Earlier this month, the publication reported on an audio recording in which Gordhan could be heard lashing out at Ntsihlele, saying he ‘must leave the company and allow us to run the business and cannot continue to draw a salary and continue to behave like this“.

Gordhan was triggered by allegations that Ntsihlele had told Denel’s trade union stakeholders in a meeting that the company’s board was “useless“.

Suspended DG weighs in on SAA

Gordhan’s antics and untouchable status left parliamentarians frustrated this week when they demanded answers over the controversial SA Airways-Takatso deal. The standing committee on public accounts (Scopa) questioned Gordhan and his bureaucratic charges on Tuesday about the transaction in which the Takatso Consortium took over 51% of the state airline’s shares, and the turbulence surrounding the transaction.

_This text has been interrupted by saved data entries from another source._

DFT results

## Sc3SbSe2 (space group C2/c)
r2SCAN+rVV10 results
elongation of the equilibrium crystal shape: 1
flatness of the minimum-surface-energy crystal shape: 1
Wulff-shape surface energy Σγ_hkl A_hkl/ΣA_hkl: 0.631 J/m²
formation energy ΔEf for a 5 nm crystallite: -1.462 eV per atom
sphericity of the equilibrium crystal shape: 0.81

## ScTiNi2Sn2 (space group R3m)
r2SCAN+rVV10 results
elongation of the equilibrium crystal shape: 1
flatness of the minimum-surface-energy crystal shape: 1.06
relative area of the most exposed facet family in the Wulff construction: 23 %
Wulff-shape surface energy Σγ_hkl A_hkl/ΣA_hkl: 1.85 J/m²
formation energy ΔEf for a 5 nm crystallite: -0.365 eV per atom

The sale of the airline would cost R51 nominal fee if R3 billion in investment was made by the consortium in three years. Despite Gordhan’s assurances, MPs weren’t convinced by the discretion around the deal. This week, one of the partners resigned from the deal due to frustration over secrecy – but Gordhan told MPs that Gidon Novick was only a “small” player.

On Friday, suspended Public Enterprises Director-General Kgathatso Tlhakudi weighed in, saying that “the revelations by Novick in his resignation as the director of Takatso Consortium should raise further alarms”. In assessing the consortium as a strategic equity partner for SAA, Tlhakudi said its financial capability should have been taken into account.

He said Gordhan “needs to be transparent with South Africans on the details of the transaction including: how was Takatso Consortium chosen, how was the value of SAA determined, was there any due diligence done to determine Consortium ability to consulate the transaction?”

“Transparency means sharing the documentation on the transaction with South African citizens who are the ultimate owners of state-owned companies. The minister has chosen to hide information by claiming in Parliament, and misleading Scopa, by saying the Takatso transaction is in a closed period,” he said.

“This is not true because the closed period only applies to publicly listed entities whose shares would be suspended during takeover negotiations. This does not apply to a state-owned company, in which a share sale and purchase agreement has already been signed in February 2022.”

Tlhakudi said the Takatso transaction was awaiting regulatory approval including from the Competition Commission and the BBBEE Commission is still to pronounce on the transaction.

“We urge these institutions of State to act in the best interests of the South African public and not affirm the nefarious actions of the minister to defraud the citizenry of its assets,” he said.